Biden, for his part, insisted Saturday that Americans could start to see the effects of the infrastructure bill in as little as two to three months. Transportation Secretary Pete Buttigieg made the rounds promising that some projects are just waiting for funding, but others, like investments in new electric vehicle chargers and efforts to reconnect communities divided by highways, will take longer. In contrast to the 2009 stimulus, Buttigieg told NPR, Biden's infrastructure bill is "about both the short-term and the long-term."

"There will be work immediately, and for years to come," he said.

While he's selling the infrastructure bill as evidence that Democrats can deliver, Biden still will have to contend with ongoing dickering on the other big item on his agenda — the social spending bill.

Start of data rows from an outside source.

Simulation summary

According to MACE-MPA-0 (machine-learned potential), a substitutional Be impurity at the Al site (Be_Al) in cubic MnAl (Pm-3m) (1 in 16) has a substitution energy of 0.63 eV.

At the LDA level, a substitutional In impurity at the Ge site (In_Ge) in tetragonal GeS2 (I-42d) (1 in 16) (remark: doubtful: it includes the strain energy of another functional's geometry) shows a substitution energy of 0.87 eV.

At the r²SCAN level, Li substituting for Ta in Ta2GaC MAX phase (P63/mmc) (1 in 16) shows a substitution energy of 1.04 eV.

At the AM05 level, a substitutional Ni impurity at the Rh site (Ni_Rh) in rhombohedral InRhF6 (R-3) (1 in 4) shows a substitution energy of -0.21 eV.

According to PBEsol, a substitutional Co impurity at the Ni site (Co_Ni) (next to 12 Ni) in tetragonal CrNi3 (P4/mmm) (1 in 27) has a substitution energy of 0.25 eV.

At the PET-OMat-S (machine-learned potential) level, a substitutional Cd impurity at the As site (Cd_As) in famatinite-type Cu3AsSe4 (1 in 4) shows a substitution energy of -0.48 eV.

According to LDA, a substitutional Mg impurity at the In site (Mg_In) (next to 2 As and 2 P) in tetragonal In3PAsSb (P-4m2) (1 in 12) has a substitution energy of -0.03 eV.

At the MACE-MPA-0 (machine-learned potential) level, Pb substituting for Sb (next to 1 Co, 1 Rh and 2 Sb) in RhCo3Sb12 (R-3) (1 in 24) shows a substitution energy of 0.76 eV.

At the OFR2 level, a substitutional Pt impurity at the Pd site (Pt_Pd) in orthorhombic Mg2PdO4 (Cmmm) (1 in 4) (remark: doubtful: it includes the strain energy of another functional's geometry) shows a substitution energy of -0.05 eV.

At the PBEsol level, a substitutional Ge impurity at the In site (Ge_In) (9-fold site) in orthorhombic La5In3O (Fmmm) (1 in 12) shows a substitution energy of -0.74 eV.

At the PBEsol level, a substitutional Al impurity at the Ga site (Al_Ga) in hexagonal MgPd2Ga (P63/mmc) (1 in 8) shows a substitution energy of -0.28 eV.

According to OFR2, Pb substituting for Sb in Au3Sb2 (R-3m) (1 in 14) (remark: doubtful: it includes the strain energy of another functional's geometry) has a substitution energy of -0.06 eV.

At the r2SCAN+D3(BJ) level, N substituting for S (site 2 of 6) in NbW3S6Te2 (P3m1) (1 in 18) shows a substitution energy of 1.89 eV.

According to HSE06, a substitutional S impurity at the N site (S_N) (site 3 of 3) in α-P3N5 (C2/c) (1 in 30) (remark: doubtful: two programs disagree under PBEsol) has a substitution energy of 4.41 eV.

At the r²SCAN level, a substitutional Rh impurity at the Ag site (Rh_Ag) in tetragonal AgInS2 (1 in 8) shows a substitution energy of 1.43 eV.

According to r²SCAN, a substitutional Hg impurity at the Zn site (Hg_Zn) in tetragonal Rh3Zn (I4/mmm) (1 in 8) has a substitution energy of 1.54 eV.

At the r2SCAN+SOC level, a substitutional Sn impurity at the Al site (Sn_Al) (next to 6 Rh and 2 Ru) in orthorhombic RuRh5Al6 (Immm) (1 in 12) (remark: doubtful) shows a substitution energy of 2.24 eV.

At the PBEsol level, a substitutional P impurity at the N site (P_N) in cubic antiperovskite PdCu3N (1 in 7) shows a substitution energy of 0.04 eV.

At the TM level, a substitutional B impurity at the C site (B_C) (next to 4 Si) in trigonal Ta2TiSi2C5 (P3m1) (1 in 15) (remark: doubtful: it includes the strain energy of another functional's geometry) shows a substitution energy of 0.80 eV.

At the r²SCAN level, Sr substituting for Ca in CaCuIn2 (Cmcm) (1 in 8) shows a substitution energy of 0.16 eV.

At the PBEsol level, a substitutional Br impurity at the O site (Br_O) (site 2 of 4) in monoclinic RbEuS2O8 (C2/c) (1 in 32) shows a substitution energy of 1.48 eV.

According to r²SCAN, a substitutional Cd impurity at the Co site (Cd_Co) in tetragonal Y2CoNiB2N2 (P-4m2) (1 in 4) has a substitution energy of 2.49 eV.

According to OFR2, Sb substituting for Si (site 1 of 2) in two-layer pseudowollastonite (CaSiO3) (C2/c) (1 in 6) (remark: doubtful: it includes the strain energy of another functional's geometry) has a substitution energy of 6.14 eV.

According to PBEsol, a substitutional As impurity at the P site (As_P) (site 1 of 2) in monoclinic Y5HfP6 (C2/m) (1 in 18) has a substitution energy of 0.29 eV.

Unlike the infrastructure bill, which passed with the support of 19 Republicans in the Senate, the social spending package is facing unified GOP opposition, which means Biden will need every Democratic vote in the Senate to get it across the finish line. With the party's moderate and progressive factions squabbling over the details of the final bill, and two centrist holdouts — Sen. Joe Manchin of West Virginia and Kyrsten Sinema of Arizona — opposed to many key progressive priorities, winning final passage of the second part of his agenda may be a much tougher puzzle to solve.

"Everybody agreed on infrastructure. You can always agree on whether or not [to] build the roads and the bridges and create the water and sewage that you need and fix your rail and your ports," said Rep. Jim Clyburn, D-S.C., on "Fox News Sunday."

"But it's something else again when you start getting into new stuff," Clyburn said.